YOUR ASSIGNMENT:
The lines to retype are the one with "positive) 8.150 GPa" and all that follow it to the end of the entries below; copy them exactly and nothing else.

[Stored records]
Simulation summary

- rhombohedral BaOsF$_{6}$ (space group R$\bar{3}$m): r²SCAN largest atomic spin magnetic moment 1.210 μB
- cubic Cs$_{2}$LiOsC$_{6}$N$_{6}$ (space group Fm$\bar{3}$m): PBEsol+SOC (remark: doubtful: the run may have ended in a false, metastable or unconverged electronic or spin state) largest atomic spin magnetic moment 0.250 μB, maximum absolute local orbital moment 0.218 μB
- alpha-Sr2VO4 (space group I4/mmm), +1.5% biaxial strain in the (001) plane, other dimensions held: HSE06 largest atomic spin magnetic moment 1.036 μB
- hexagonal VTe$_{2}$ (space group P6$_{3}$mc), at 2 GPa: SOGGA11 (remark: doubtful) largest atomic spin magnetic moment 0.000 μB
- orthorhombic MnSO$_{4}$ (space group Cmcm): SCAN largest atomic spin magnetic moment 4.599 μB; vs lab value: ordered moment = 4.8 μB (for Mn, 4.2 K, neutron powder diffraction)
- trigonal Li$_{2}$ReCl$_{6}$ (space group P$\bar{3}$1m): PBEsol+SOC (remark: not the ground state) largest atomic spin magnetic moment 2.199 μB, maximum absolute local orbital moment 0.079 μB
- monoclinic Cu$_{2}$MnSiSSe$_{3}$ (space group Cm): LDA largest atomic spin magnetic moment 4.039 μB
- monoclinic ZrMnO$_{4}$ (space group P2$_{1}$/c), at 1.5 GPa: AK13 largest atomic spin magnetic moment 2.912 μB
- tetragonal CsRb$_{2}$RhO$_{4}$ (space group I$\bar{4}$m2), -3% uniaxial strain along [001]: HSE06 largest atomic spin magnetic moment 0.919 μB, strain energy per atom 2.077 meV/atom, tension-positive uniaxial stress -0.936 GPa
- trigonal ordered Ba$_{0.5}$Sr$_{0.5}$Co$_{2}$O$_{4}$ (space group P$\bar{3}$): PBEsol+SOC largest atomic spin magnetic moment 2.080 μB, maximum absolute local orbital moment 0.093 μB
- EuBa2Sb2 (space group P-3m1): r²SCAN largest atomic spin magnetic moment 6.617 μB
- triclinic MnTiF$_{6}$ (space group P$\bar{1}$): HSEsol largest atomic spin magnetic moment 4.441 μB
- trigonal Cr$_{2}$TiW$_{2}$N$_{5}$ (space group P3m1), +2% biaxial strain in the (0001) plane, other dimensions held: HSE06 (remark: doubtful) largest atomic spin magnetic moment 2.278 μB
- L10 PtMn: PBEsol largest atomic spin magnetic moment 3.443 μB, orbital magnetic moment μ$_{L}$ of the most magnetic species 0.040 μB; vs lab value: ordered moment = 4.3 μB (for Mn, atomically ordered)
- cubic perovskite SrFeO$_{3}$ (space group Pm$\bar{3}$m), spins parallel: HSE06 largest atomic spin magnetic moment 3.654 μB; vs lab value: SrFeO3 (cubic perovskite, Pm-3m): ordered moment = 2.7 μB (for Fe, spiral order, near-stoichiometric oxygen)
- trigonal Mo$_{2}$VSe$_{2}$Te$_{4}$ (space group P3m1), +2% biaxial strain in the (0001) plane: r2SCAN+rVV10 largest atomic spin magnetic moment 1.407 μB, strain energy per atom 7.780 meV/atom, ⟨σ$_{∥}$⟩ (tension positive) 2.209 GPa
- tetragonal ScAgCu$_{2}$F$_{8}$ (space group I$\bar{4}$), +3.6% biaxial strain in the (001) plane, other dimensions held: r²SCAN largest atomic spin magnetic moment 0.778 μB, strain energy per atom 24.28 meV/atom, ⟨σ$_{∥}$⟩ (tension positive) 8.150 GPa
- tetragonal GdSbO$_{4}$ (space group I4$_{1}$/a): HSE12 largest atomic spin magnetic moment 6.952 μB
- Ni2SiO4 (space group Fd-3m), +3% biaxial strain in the (001) plane: PBEsol+SOC largest atomic spin magnetic moment 1.555 μB, maximum absolute local orbital moment 0.157 μB; vs lab value: unstrained Ni2SiO4 (Pnma): ordered moment = 2.08 μB (for Ni, 2 K, neutron powder diffraction)
- orthorhombic Cu$_{2}$CoI$_{4}$ (space group Fmm2): mBJ largest atomic spin magnetic moment 2.537 μB, median optical transition energy 6.716 eV
- tetragonal Ti$_{3}$Au$_{2}$In (space group P4/mmm), at 8 GPa: r²SCAN (remark: doubtful) largest atomic spin magnetic moment 0.730 μB
- Cu2MnSiS3Se (space group Cm), at 5 GPa: WC largest atomic spin magnetic moment 4.049 μB
- FePO4 (space group I41/a), at 6 GPa: HISS largest atomic spin magnetic moment 4.295 μB; vs lab value: FePO4 (Pnma): ordered moment = 4.15 μB (for Fe, at 2 K, by neutron diffraction, on a powder)
- orthorhombic Cd$_{2}$FeHgTe$_{4}$ (space group Pmm2): HISS largest atomic spin magnetic moment 3.687 μB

SOLUTION:
- tetragonal ScAgCu$_{2}$F$_{8}$ (space group I$\bar{4}$), +3.6% biaxial strain in the (001) plane, other dimensions held: r²SCAN largest atomic spin magnetic moment 0.778 μB, strain energy per atom 24.28 meV/atom, ⟨σ$_{∥}$⟩ (tension positive) 8.150 GPa
- tetragonal GdSbO$_{4}$ (space group I4$_{1}$/a): HSE12 largest atomic spin magnetic moment 6.952 μB
- Ni2SiO4 (space group Fd-3m), +3% biaxial strain in the (001) plane: PBEsol+SOC largest atomic spin magnetic moment 1.555 μB, maximum absolute local orbital moment 0.157 μB; vs lab value: unstrained Ni2SiO4 (Pnma): ordered moment = 2.08 μB (for Ni, 2 K, neutron powder diffraction)
- orthorhombic Cu$_{2}$CoI$_{4}$ (space group Fmm2): mBJ largest atomic spin magnetic moment 2.537 μB, median optical transition energy 6.716 eV
- tetragonal Ti$_{3}$Au$_{2}$In (space group P4/mmm), at 8 GPa: r²SCAN (remark: doubtful) largest atomic spin magnetic moment 0.730 μB
- Cu2MnSiS3Se (space group Cm), at 5 GPa: WC largest atomic spin magnetic moment 4.049 μB
- FePO4 (space group I41/a), at 6 GPa: HISS largest atomic spin magnetic moment 4.295 μB; vs lab value: FePO4 (Pnma): ordered moment = 4.15 μB (for Fe, at 2 K, by neutron diffraction, on a powder)
- orthorhombic Cd$_{2}$FeHgTe$_{4}$ (space group Pmm2): HISS largest atomic spin magnetic moment 3.687 μB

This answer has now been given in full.